OTTAWA, March 17 (Reuters) - Canada’s central bank is redefining the role of its No. 2 policymaker, introducing changes that may attract a broader range of candidates to fill the job when the current second-in-command, Tiff Macklem, steps down later this year.
To split off some of the responsibilities now undertaken by Macklem, the Bank of Canada’s senior deputy governor, the bank is creating the position of chief operating officer (COO), according to a job vacancy posted online by executive recruitment firm Boyden.
Until now, the bank’s No. 2 has been required to do the work of a COO, overseeing corporate planning and coordinating the bank’s operations, as well as helping to set monetary policy.

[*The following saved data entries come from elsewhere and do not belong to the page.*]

# Predictions of a model fitted to DFT for known or invented materials

With ML-HSE06, we obtain for the (001) surface of monoclinic YLaS<sub>3</sub> [C2/c, no. 15] (from the bulk band edges) an ionization potential of 5.72 eV.

With ML-r2SCAN, we obtain for the (21-34) surface of rhombohedral B<sub>6</sub>IrO<sub>12</sub> [R-3, no. 148] (from the bulk band edges) an ionization potential of 7.60 eV.

With ML-r²SCAN+rVV10, we obtain for the (0001) surface of TeS2 [R-3m] (from the bulk band edges) an ionization potential of 6.08 eV.

With ML-HSE06, we obtain for the (001) surface of monoclinic Cs<sub>2</sub>NaCo(CN)<sub>6</sub> [P2<sub>1</sub>/c, no. 14] (from the bulk band edges) an ionization potential of 8.10 eV.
Formula & Space group & System & Theory & Remark & Result \\
\hline
cubic Nb3Ge(111)/tetragonal CuGaSe2(110) interface & - & - & ML-r2SCAN+rVV10 & this method failed a lab check & work of separation 2.54 J/m² \\
Ba2Si & Pnma & La on Ba's site & ML-HSE06 & further charges may be stable & transition level above valence band (+1/0) 0.33 eV \\
Si/Ga0.875Al0.125As interface, strained to Si0.8125Ge0.1875 (001) & - & - & ML-HSE06 with spin–orbit coupling & this method failed a lab check & hole barrier from the first layer into the second -0.37 eV \\
Ge5H32C23N6O6 & P21/m, No. 11 & - & ML-HSE06 & - & predicted band gap 4.23 eV \\
Sr3Ge2O7 & I4/mmm, No. 139 & (1 0 5)-oriented surface & ML-r2SCAN & - & ionization energy 5.16 eV \\
perovskite gadolinium scandate & - & - & ML-r2SCAN & - & predicted band gap 4.68 eV \\
Mg8BiSn2 & Fmmm, No. 69 & - & ML-r2SCAN & - & bulk modulus 42.6 GPa \\
LaBiGeO5 & Pbca, No. 61 & - & ML-HSE06 & - & predicted band gap 4.83 eV \\
SrCoFeF6 & P42nm, No. 102 & - & ML-r2SCAN+U & - & hole mass 44 m_e \\
amorphous Sn74C14B12 oxide & - & - & ML-r2SCAN+rVV10 & a learned potential made the glass & formation energy -1.82 eV/atom \\
Sm3BeCrTe7 & P63, No. 173 & - & ML-r2SCAN & - & formation energy -1.21 eV/atom \\
Hg4GeTe5 & P21 & - & ML-r2SCAN and r2SCAN+rVV10 & - & static dielectric constant 24.8 \\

formula; space group; case; functional; result
C19H13ClAs2; P-1; -; ML-r2SCAN+rVV10; me* (DOS) 4.8 mₑ
GaPdHfGe; P4/nmm; -; ML-DFT-r2SCAN; real permittivity ε′ at 633 nm 0.5
ZrFeF7; P21; -; ML-DFT-r2SCAN; intensity of the strongest IR band 754 km/mol
Ta2Ni (110) on Nb5N6 (0001); -; -; ML-r2SCAN+rVV10; work function of the film minus that of the substrate 0.38 eV
Cu6Co2Zn3NbSb6; P-6m2; -; ML-DFT-r2SCAN; position of the lowest plasmon resonance 16.0 eV
PaNS; P4/nmm; -; ML-DFT-r2SCAN; ab-plane effective electron mass 0.49 mₑ
Cu2GaSiTeS3; Cm; at 300 K; ML-DFT-r2SCAN; median group speed of heat-conducting phonon modes 2.48 km s⁻¹
Ga2Ho6NCl; Fm-3m; -; ML-r2SCAN+rVV10; absorptance averaged over the solar spectrum in the opaque limit 47.1 %
Pd2MoSi3; Pmc21; -; ML-DFT-r2SCAN; average volume per atom 14.4 A^3/atom
Fe2PdIr5; Amm2; -; ML-DFT-r2SCAN; average sound speed v_avg 3.07 km s⁻¹
Zr5OS4; I4/mmm; -; ML-DFT-r2SCAN; minimum unscreened ħω_p over polarizations 2.67 eV
Bi3Co3Mg; C2/m; -; ML-DFT-r2SCAN; DOS at EF 0.501 per eV per atom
Properties predicted by machine learning for possibly hypothetical materials (not simulated directly).

Hf5PSn3 (P-43m), point defect Va_Hf^{0}, in the hafnium-rich limit
functional: ML-DFT (r2SCAN)
formation energy E_f: 1.2 eV

lithium gallium selenide (LiGaSe2) (Pna21)
functional: ML-hybrid DFT (HSE06)
electronic dielectric constant: 5.1

Cu2F6Mn (C2/m)
functional: ML-DFT (r2SCAN)
isotope-pure κ_ph at room temperature, averaged over directions (BTE, r2SCAN): 2.7 W/(m K)

indium (In) (I4/mmm), dilute Al solute
functional: ML-DFT (r2SCAN)
impurity solution energy relative to its pure element: 0.6 eV

B6Ca6LuO18Sc (R-3)
functional: ML-hybrid DFT (HSE06)
electronic dielectric constant: 3.0

(0 1 0) Cs2Li2O4Pb surface (P-1)
functional: ML-DFT (r2SCAN)
VBM depth below vacuum: 3.6 eV

amorphous Bi49Sb4Te39S8
functional: ML-r2SCAN+rVV10
remark: a learned potential made the glass
dens.: 6.7 g/cc

Al3Sc4Sr2 (Cmce)
functional: ML-DFT (r2SCAN)
predicted electronic band gap: 0.0 eV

A fitted model's guesses for possibly hypothetical materials (not first-principles results)

When a N_i center in Sc3InN4 (Cm) is calculated with ML-HSE06 (remark: further charges may be stable), the transition level above valence band (0/-1) is 1.61 eV.
We ran ML-HSE06 on SrC2O5 (Pc) (remark: without LO-TO splitting) and found that its highest zone-center phonon frequency is 1722 cm-1.
We ran ML-r2SCAN+rVV10 on the (001) face of TaK3S4 (Pnma) (from the bulk band edges) and found that its ionization energy is 4.81 eV.
We ran ML-HSE06 on amorphous As85Y15 oxide (remark: a learned potential made the glass) and found that its predicted gap with tail states is 4.49 eV.
We ran ML-r²SCAN on GaPt6Ni (P4/mmm) and found that its shear modulus is 73 GPa.
We ran ML-r2SCAN+rVV10 on Al2SiTe6 (C2/c) and found that its hole mass is 1.17 m_e.
When La2Ga4O9 (P63/mmc) is calculated with ML-HSE06, the predicted band gap is 4.58 eV.
When AlZnAgO3 (Cm) is calculated with ML-r²SCAN, the electronic permittivity is 4.15.
When the O-terminated diamond (100)/Sc3RuC4 interface is calculated with ML-r²SCAN, the interface energy is -4.89 J/m².
We ran ML-r²SCAN on Cd9Zn4Al4Te3Se16 (Cm) and found that its formation energy is -0.79 eV/atom.
We ran ML-r2SCAN+rVV10 on the Ta2C (01−11) (anti-CdI2 structure)–TiAl (101) interface (remark: this method failed a lab check) and found that its work of separation is 3.72 J/m².
We ran ML-r²SCAN on the (100) face of Ga2O3 (P2/m) and found that its ionization energy is 7.31 eV.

ML-r2SCAN+rVV10 gives non-crystalline Al-Si-Hf-O-N (cation ratio Al:Si:Hf = 66:19:15, N/(N+O) = 0.22) (remark: a learned potential made the glass) a modulus of elasticity in tension of 159 GPa.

# A fitted model's guesses for known or invented materials (not calculations)

formula & space group & theory & ρ × λ (best axis) [×10⁻¹⁶ Ω m²] \\
\hline
Ca2Mg5Al5 & Pmmm & ML-r²SCAN & 13.3 \\
NbPd12Al3 & Imm2, no. 44 & ML-r²SCAN & 17.5 \\
Sr3PrSe4 & Cmmm, no. 65 & ML-r2SCAN+rVV10 & 29.5 \\
Ca2PdGa7 & P-4m2 & ML-r²SCAN & 13.5 \\
Y4Zr2Zn2FeCu6 & P4/mbm & ML-r²SCAN & 15.5 \\
ScLaPdZn & Amm2 & ML-r²SCAN & 14.6 \\
Ca3In2Ge4 & C2/m, no. 12 & ML-r²SCAN & 74 \\
La5MgAl2Pt22 & C2/m, no. 12 & ML-r²SCAN & 17.6 \\
Ag6(CsSe4)(SSe4) & P-1 & ML-r²SCAN & 29.4 \\
Sc6In3TeS2 & P-31m, no. 162 & ML-r2SCAN+rVV10 & 17.3 \\
Mg5Rh2Au & I4/mcm, no. 140 & ML-r²SCAN & 15.5 \\
CaMnCoSn2 & I-4m2 & ML-r²SCAN & 31.6 \\
Y3HfAl8 & C2/m, no. 12 & ML-r²SCAN & 19.3 \\
Mn7Si & I4/mmm, no. 139 & ML-r²SCAN & 12.3 \\
AuAg2 & P4/nmm, no. 129 & ML-r²SCAN & 9.3 \\
CaNi4SnGa2 & R-3m & ML-r²SCAN & 8.7 \\
Ga5Ni2Pt & I4/mcm, no. 140 & ML-r²SCAN & 12.2 \\
NaMn3At8 & R-3m & ML-r2SCAN+U+rVV10 & 55.3 \\
Ti8NaC4 & I4/m, no. 87 & ML-r²SCAN & 15.7 \\
Ti5Mo & P4/mmm, no. 123 & ML-r²SCAN & 8.4 \\
Ac2Al9 & Cmcm, no. 63 & ML-r²SCAN & 17.2 \\
LaCaGe3 & Cmcm & ML-r²SCAN & 15.7 \\
ScTiSi2 & Amm2, no. 38 & ML-r²SCAN & 12.0 \\
Ba4Rh2Ag & Cm, no. 8 & ML-r²SCAN & 35.5 \\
- Al10 Hf2 Pt1 Sr5 (P-1, no. 2): ML-r²SCAN VLT (10 nm film) 24.3 %
- Al1 Pt1 Sc2 (P4/mmm, no. 123): ML-r²SCAN VLT (10 nm film) 26.9 %
- Al1 Pd2 Y3 (P2_1/m, no. 11): ML-r²SCAN VLT (10 nm film) 33.7 %
- Al1 Rh2 (C2/m, no. 12): ML-r²SCAN VLT (10 nm film) 16.8 %
- Al1 Ca1 Pd3 (Cm, no. 8): ML-r²SCAN VLT (10 nm film) 29.8 %
- Ir4 Sr1 Y1 (Imm2, no. 44): ML-r²SCAN VLT (10 nm film) 16.1 %
- As2 Cr1 Pd3 (C2/m, no. 12): ML-r²SCAN VLT (10 nm film) 27.1 %
- ScAu2Al3 (P6/mmm): ML-r²SCAN VLT (10 nm film) 19.4 %
- Hf4 Rh1 Sn3 Sr2 (P-4m2, no. 115): ML-r²SCAN VLT (10 nm film) 29.4 %
- Ag2 Pt1 Re3 (P4/mmm, no. 123): ML-r²SCAN VLT (10 nm film) 15.2 %
- Ba1 Ga2 Pd5 (Immm, no. 71): ML-r²SCAN VLT (10 nm film) 21.8 %
- Cu1 La2 Ni3 P4 (P-4m2, no. 115): ML-r²SCAN VLT (10 nm film) 29.3 %
- Pd8 Sb2 Se1 (C2/m, no. 12): ML-r²SCAN VLT (10 nm film) 29.2 %
- Zr3ScPd12 (P4/mmm): ML-r²SCAN VLT (10 nm film) 8.56 %
- B10 Co5 Ir3 Rh2 Y5 (Cm, no. 8): ML-r²SCAN VLT (10 nm film) 26.5 %
- F1 Pb3 Sb2 (Cmcm, no. 63): ML-r2SCAN+rVV10 VLT (10 nm film) 17.1 %
- Cu4 Ge8 Ni1 (Pmm2, no. 25): ML-r²SCAN VLT (10 nm film) 16.5 %
- Ti1 Zr4 (I4/m, no. 87): ML-r²SCAN VLT (10 nm film) 25.2 %
- Mg1 Mn4 (P-42_1c, no. 114): ML-r²SCAN VLT (10 nm film) 26.0 %
- Mo5 Nb5 Si6 (Amm2, no. 38): ML-r²SCAN VLT (10 nm film) 18.3 %
- Cu2 Fe2 Y1 (P-4n2, no. 118): ML-r²SCAN VLT (10 nm film) 26.3 %
- As2 S3 Si1 Y6 (C2/m, no. 12): ML-r²SCAN VLT (10 nm film) 53.9 %
- Ge13 Hf2 La15 Ti3 (P-4, no. 81): ML-r²SCAN VLT (10 nm film) 25.7 %
- Ca6Si2As (Immm): ML-r²SCAN VLT (10 nm film) 36.0 %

Surrogate-model predictions for real and hypothetical materials.

## AlBiO3 (No. 161)
ML-DFT (r2SCAN) results
mean linear thermal expansion at 300 K: 9 ppm/K

## Be15Si7Sn7P30 (No. 82)
ML-DFT (r2SCAN) results
static permittivity: 11

## In0.75Ga0.25As/In0.5Al0.375Ga0.125As heterojunction on a (001) InP substrate
ML-HSE06+SOC results
remark: this method failed a lab check
electron barrier from the first layer into the second: 0.5 eV

## Ga3MnCe(112) (No. 119)
ML-r2SCAN+rVV10 results
work function: 4.1 eV

## double-layer CrTe3
ML-r2SCAN+rVV10 results
remark: this method failed a lab check
work of separation: 0.42 J/m²

## monolayer SnSe on PtTe
ML-r2SCAN+rVV10 with HSE06 band edges results
remark: this method failed a lab check
electron barrier: 1.2 eV

## C5H9Cl2O3V (No. 1)
ML-r2SCAN+rVV10 results
hole mass: 13 m_e

## La5Zn3Ga (P-31m)
ML-DFT (r2SCAN) results
energy of formation: -0.3 eV per atom

## C2/c Cu6Sn5(100) on I-42d AgAlS2(101)
ML-r2SCAN+rVV10 with HSE06 band edges results
remark: this method failed a lab check
electron barrier: 1.5 eV

## a-HfSiBOx (Hf:Si:B = 53:32:15)
ML-r2SCAN with HSE06's shift results
remark: a learned potential made the glass; this method failed a lab check
estimated Tauc gap: 5.9 eV

## P-421m AgYTe2(001) on Pmc21 ScAlN2(010) [wurtzite (10-10)]
ML-r2SCAN+rVV10 with HSE06 band edges results
valence offset (film less substrate): 1.3 eV

## amorphous Mg49Si44Ti7 oxide
an ML model of a learned potential results
density: 2.7 g/cm³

Within ML-r2SCAN, orthorhombic Ca2Au3Sn(101) (Imma) is found to have a work function of 3.45 eV.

Crystal  Symmetry  Case  Theory  Remark  Result
columbite nickel niobate  -  neutral niobium monovacancy, Nb-rich growth conditions  ML-r²SCAN  -  energy of formation 13.98 eV
IrNd₆O₁₂  R-3  -  ML-HSE  4f levels left out  predicted band-gap energy 2.18 eV
Ti₈Sb(314) surface  I4/mmm  -  ML-r²SCAN  -  surface energy 1.80 J m⁻²
PrScO₃ (101)/BiOF (001) interface  -  -  ML-r2SCAN+rVV10  this method failed a lab check  ideal work of separation 1.20 J m⁻²
non-crystalline Si–Sr–Al–O (17.2 at.% Si, 16.8 at.% Sr, 6 at.% Al and 60.1 at.% O)  -  -  ML-r²SCAN  a learned potential made the glass  predicted gap with tail states 4.25 eV
Co₁₂Ga₁₇Mn₃Mg₃Y₃  Cmcm  -  ML-r²SCAN  -  intraband plasma frequency 2.11 eV
HoMn₃Sb₂RhI₄O₇  Pca2₁  -  ML-r2SCAN+U  -  hole effective mass 3.6 m0
Ta₂CaO₄  P-6m2  -  ML-r²SCAN  -  predicted band-gap energy 1.59 eV
Ga₂Mo₃O₁₂ (gallium molybdate)  R-3c  -  ML-r2SCAN+U and HSE06  -  high-frequency dielectric constant ε∞ 3.07
a-TaYB (atomic ratio Ta:Y:B = 52:21:27)  -  -  ML-r²SCAN  a learned potential made the glass  ΔE_form -0.02 eV atom⁻¹
SnMn₃Sc₄S₇  Cmmm  -  ML-r2SCAN+rVV10  -  modulus of rigidity 44.4 GPa
Tl₃Si₂₆(01-18) surface  R3m  -  ML-r²SCAN  -  surface energy 1.12 J m⁻²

“The bank is redefining its management structure, which includes transferring the operational oversight that has traditionally been part of the senior deputy governor’s (SDG) role to the newly created position of chief operating officer,” the job description says.
“Reporting to the SDG, the COO will be devoted to managing the increasing complexity of the bank’s administrative functions, and ensure the operational sustainability, vitality and effectiveness of the bank.”
The restructuring of the upper echelons comes as bank Governor Stephen Poloz has his first chance since taking the helm last June to bring fresh faces into the bank’s six-member rate-setting Governing Council.
The bank is grappling with below-target inflation in Canada and sluggish exports that are holding back growth, a trend it said has been puzzling.
Macklem is leaving May 1 to become the dean of a business school in Toronto and Deputy Governor John Murray is retiring on April 30.
The planned changes would put the Bank of Canada more in line with the U.S. Federal Reserve, which has a standalone COO.
It also frees up the top policymakers to focus on economic analysis and monetary policy without the time-consuming distractions of issues such as building renovations or personnel.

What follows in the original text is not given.